The Fugue Plane is where the souls of mortals are initially drawn when they die. The vast majority of this plane is flat, gray, bland and nondescript, with no notable topographical features. The plane's only significant feature is the City of Judgment in the middle of which stands the Crystal Spire where Kelemvor and Jergal reside.
Surrounding the City of Judgement is the Wall of the Faithless, where all unclaimed, faithless souls are mortared into the wall.
City of Judgement[]
The only real landmark of the Fugue Plane.
Basilisca[]
Newly arrived False and Faithless souls are brought to the Basilica for judgment and sentencing. For the False, the punishment varies, but for the Faithless, there is only one sentence - entombment within the Wall.

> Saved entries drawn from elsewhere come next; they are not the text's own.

Computed properties of Ga3Al3Te2SeS3 (P31m)

Ga3Al3Te2SeS3 was derived from GaAlTeS (P3m1) by replacing 33.3% of the Te by Se in an ordered pattern.

The geometry is from r2SCAN+D3(BJ) (our DFT code, 500 eV cutoff) under symmetry constraints. Values from the hybrid HSE06+D3(BJ) (our DFT code) and rVV10 (our DFT code) follow a separate relaxation.

Computing times, on virtual CPUs of a shared AMD EPYC server
Method | k-points | One run
r2SCAN+D3(BJ) (our DFT code) | 5×5×3 | 49 s on 1 CPU
r2SCAN+D3(BJ) (GPAW) | 5×5×3 | not given
rVV10 (our DFT code) | 5×5×3 | 41 s on 1 CPU
r2SCAN+rVV10 (VASP) | 5×5×3 | not given
mTASK (VASP) | 5×5×3 | not given
M06-SX (VASP) | 3×3×2 | not given
HSE06+D3(BJ) (our DFT code) | 3×3×2 | 86 s on 1 CPU
One run is the wall time to compute the 12-atom cell from scratch, at fixed geometry with those k-points, plus any analysis of its bands, orbitals and charges, which differs between methods. Semilocal runs correct the energies, forces and stresses of HSE06+D3(BJ) (our DFT code) for a coarse k-mesh, and a single run's time leaves them out.

Spin-orbit coupling is left out of the properties listed below, though the crystal holds Te. The formation energy's elemental references include the S8 molecule. HSE06+D3(BJ) (our DFT code): In tests on layered crystals, this functional made a layer's own lattice about 1% too small, and put the layers about 3% too close. The HSE06+D3(BJ) k-mesh is coarse, which can put its gap about 0.05 eV off.

The crystal is trigonal (P31m). Its primitive cell in fractional coordinates:
a, b, c = 6.547, 6.547, 8.142 Å; α, β, γ = 90°, 90°, 60°
Al 0.0006 0.9994 0.7136
Al 0.3333 0.3339 0.7136
Al 0.6661 0.6667 0.7136
S 0.3333 0.0006 0.6011
S 0.6672 0.3328 0.6011
S 0.9994 0.6667 0.6011
Ga 0.0097 0.9903 0.0162
Ga 0.3333 0.3431 0.0162
Ga 0.6569 0.6667 0.0162
Se 0.3333 0.6667 0.1614
Te 0.6667 0 0.1858
Te 0 0.3333 0.1858

Band gap (eV): r2SCAN+D3(BJ) gives 1.63, HSE06+D3(BJ) gives 1.75, rVV10 gives 0.97
Formation energy (eV/atom): r2SCAN+D3(BJ) gives −0.734, HSE06+D3(BJ) gives −0.711, rVV10 gives −0.664
Volume per atom (Å³): r2SCAN+D3(BJ) gives 25.18, HSE06+D3(BJ) gives 24.04, rVV10 gives 25.96
Bulk modulus (GPa): HSE06+D3(BJ) gives 36, rVV10 gives 30

In r2SCAN+D3(BJ) the gap is indirect. mTASK in the program VASP disagrees on the band gap, giving 2.42 eV.

At 0 K, r2SCAN+D3(BJ) finds no imaginary vibration at the zone centre.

Baatezu are permitted within the halls of the Basilica, extending bargains with the doomed souls awaiting sentencing. Souls who are likely to be judged Faithless often find it preferable to join the ranks of the devils as an enslaved minion rather than face oblivion on the Wall.
The Throne of Judgment in the Basilica is almost always empty. Only in the most severe cases does Kelemvor himself appear to personally sentence a doomed soul.
Eternity's End[]
During his original tenure as the god of the dead, Jergal created Eternity's End with the explicit purpose of storing the names of every creature who has ever died in various vaults. While most of the vaults simply contain tomes with endless lists of names of people long-dead, a few have been adapted to store magical lore and artifacts deemed too dangerous to be loose in the planes.
The Codex of the Doomed, the giant tome in which all the names of the False and Faithless are inscribed, is stored in the Temple of Kelemvor in Eternity's End.